Just recently, the company had admitted the possibility of leaking group member information to dozens of developers. And now, in another scary case, confidential information of over 26 crore of its users has been exposed.
Here's what happened.
Database of 26.7 crore Facebook records
A few days back, Comparitechand security researcher Bob Diachenko unearthed a database of 26.7 crore Facebook records on a server.
The information was being exposed publicly, which anyone who knew where to look could have accessed without any password/authentication.
Either way, the researcher promptly reported the matter to the ISP managing the IP address of the server and got the database pulled.
What kind of information the database contained
The database contained plenty of information related to Facebook users, including their user IDs - the unique number that can be used to open specific profiles - phone numbers, and full names.
Notably, the information was posted on December 4 and was accessible for a period of about two weeks before being removed.

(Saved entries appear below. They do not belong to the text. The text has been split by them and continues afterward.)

Learned estimates of DFT results for materials that may not exist (not calculations).

Crystal; Functional; Remark; Result
VFeSb(110) [F-43m]/MnSe(100) [Fm-3m] heterojunction; ML-r2SCAN+rVV10 with HSE06 band edges; -; valence band discontinuity ΔEv (positive if higher in VFeSb) 0.47 eV
BN(0001) [P6_3/mmc]/AlInAs2(112) [P-4m2] [zincblende (110)] heterojunction; ML-r2SCAN+rVV10 with HSE06 band edges; -; valence band discontinuity ΔEv (positive if higher in BN) -1.57 eV
C2221 BaNb2O6(001) on Fm-3m PbS(100); ML-r2SCAN+rVV10 with HSE06 band edges; -; valence band discontinuity ΔEv (positive if higher in BaNb2O6) -3.34 eV
SiC(110) [F-43m]/SiC2N4(110) [Pn-3m] heterojunction; ML-r2SCAN+rVV10 with HSE06 band edges; -; valence band discontinuity ΔEv (positive if higher in SiC) 1.01 eV
CdCl2(0001) [R-3m]/MoS2(0001) [P6_3/mmc] heterojunction; ML-r2SCAN+rVV10 with HSE06 band edges; -; valence band discontinuity ΔEv (positive if higher in CdCl2) -3.13 eV
Ba2ZnBi2(011) [Ibam]/CoCr2O4(100) [Fd-3m] heterojunction; ML-r2SCAN+rVV10 with HSE06 band edges; -; valence band discontinuity ΔEv (positive if higher in Ba2ZnBi2) 2.32 eV
PrOBr(001) [P4/nmm]/LaAlO3(100) [Pm-3m] heterojunction; ML-r2SCAN+rVV10 with HSE06 band edges; 4f levels left out; valence band discontinuity ΔEv (positive if higher in PrOBr) -1.60 eV
Mg3P2(110) [Ia-3]/Ca2Ge(001) [Pnma] heterojunction; ML-r2SCAN+rVV10 with HSE06 band edges; -; valence band discontinuity ΔEv (positive if higher in Mg3P2) -1.89 eV
Ba2PbO4(110) [I4/mmm]/BaHfN2(001) [P4/nmm] heterojunction; ML-r2SCAN+rVV10 with HSE06 band edges; -; valence band discontinuity ΔEv (positive if higher in Ba2PbO4) -2.02 eV
Ca2Ta2O7(100) [Fd-3m]/Ca2ZnN2(001) [I4/mmm] heterojunction; ML-r2SCAN+rVV10 with HSE06 band edges; -; valence band discontinuity ΔEv (positive if higher in Ca2Ta2O7) -1.65 eV
RbBr(100) [Fm-3m]/Cu2HgGeS4(103) [I-42m] heterojunction; ML-r2SCAN+rVV10 with HSE06 band edges; -; valence band discontinuity ΔEv (positive if higher in RbBr) -1.72 eV
Pmc21 AlInN2(110) [wurtzite (10-10)] on Fm-3m ZrO2(111); ML-r2SCAN+rVV10 with HSE06 band edges; -; valence band discontinuity ΔEv (positive if higher in AlInN2) 1.41 eV
LiI(110) [Fm-3m]/Sr2TiO4(001) [I4/mmm] heterojunction; ML-r2SCAN+rVV10 with HSE06 band edges; -; valence band discontinuity ΔEv (positive if higher in LiI) 0.74 eV
Pnna BiTaO4(010) on Fm-3m AgCl(110); ML-r2SCAN+rVV10 with HSE06 band edges; -; valence band discontinuity ΔEv (positive if higher in BiTaO4) -1.11 eV
Fm-3m Rb2O(111) on R-3m NiBr2(0001); ML-r2SCAN+rVV10 with HSE06 band edges; -; valence band discontinuity ΔEv (positive if higher in Rb2O) 1.55 eV
Pnma BiCuS2(001) on Pnma SrCaSi(100); ML-r2SCAN+rVV10 with HSE06 band edges; -; valence band discontinuity ΔEv (positive if higher in BiCuS2) -0.96 eV
BaS(100) [Fm-3m]/ZrO2(001) [P4_2/nmc] heterojunction; ML-r2SCAN+rVV10 with HSE06 band edges; -; valence band discontinuity ΔEv (positive if higher in BaS) 2.67 eV
F-43m AlSb(111)B on Pnma GeS(100); ML-r2SCAN+rVV10 with HSE06 band edges; -; valence band discontinuity ΔEv (positive if higher in AlSb) 0.63 eV
GdInO3(10-10) [P6_3cm]/TiPtSn(110) [F-43m] heterojunction; ML-r2SCAN+rVV10 with HSE06 band edges; 4f levels left out; valence band discontinuity ΔEv (positive if higher in GdInO3) -2.80 eV
KCl(100) [Fm-3m]/InP(110) [F-43m] heterojunction; ML-r2SCAN+rVV10 with HSE06 band edges; -; valence band discontinuity ΔEv (positive if higher in KCl) -2.92 eV
BaSiO3(001) [P2_12_12_1]/BaO(100) [Fm-3m] heterojunction, fit 2; ML-r2SCAN+rVV10 with HSE06 band edges; -; valence band discontinuity ΔEv (positive if higher in BaSiO3) -2.07 eV
Cs2HgO2(001) [I4/mmm]/InGaAs2(100) [P-4m2] [zincblende (110)] heterojunction, fit 2; ML-r2SCAN+rVV10 with HSE06 band edges; -; valence band discontinuity ΔEv (positive if higher in Cs2HgO2) 0.23 eV
C2/m CuNbO3(021) on R-3m RbDyO2(0001); ML-r2SCAN+rVV10 with HSE06 band edges; 4f levels left out; valence band discontinuity ΔEv (positive if higher in CuNbO3) -1.20 eV
NaCl(100) [Fm-3m]/AgScO2(01-12) [R-3m] heterojunction; ML-r2SCAN+rVV10 with HSE06 band edges; -; valence band discontinuity ΔEv (positive if higher in NaCl) -2.05 eV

It was even shared on a hacker forum during this time.
This makes people a target of phishing scams
With phone numbers, names, and Facebook IDs, potential threat actors could study a person and then target them with well-planned scams aimed at carrying out financial or identity fraud.
How this information was exposed?
While it remains unclear how this data was exposed, Diachenko believes that the evidence mined from the information indicates that it was either the result of an illegal scraping operation or Facebook API abuse by criminals in Vietnam.
Meanwhile, Facebook says that is looking into the matter but believes that the information in question had leaked before they bolstered account data security for users.
Here's the full statement of Facebook's spokesperson
"We are looking into this issue, but believe this is likely information obtained before changes we made in the past few years to better protect people's information," a Facebook spokesperson told Engadget while speaking on the matter.
When will Facebook's debacles end?
The latest leak marks another case highlighting Facebook's poor grip at data protection.
The social network has compromised the personal information of hundreds of millions of people - through not just Cambridge Analytica or the breach that happened last September but also several third-party errors.
It has promised a secure, more private future but these leaks/breaches aren't making that great of an impression.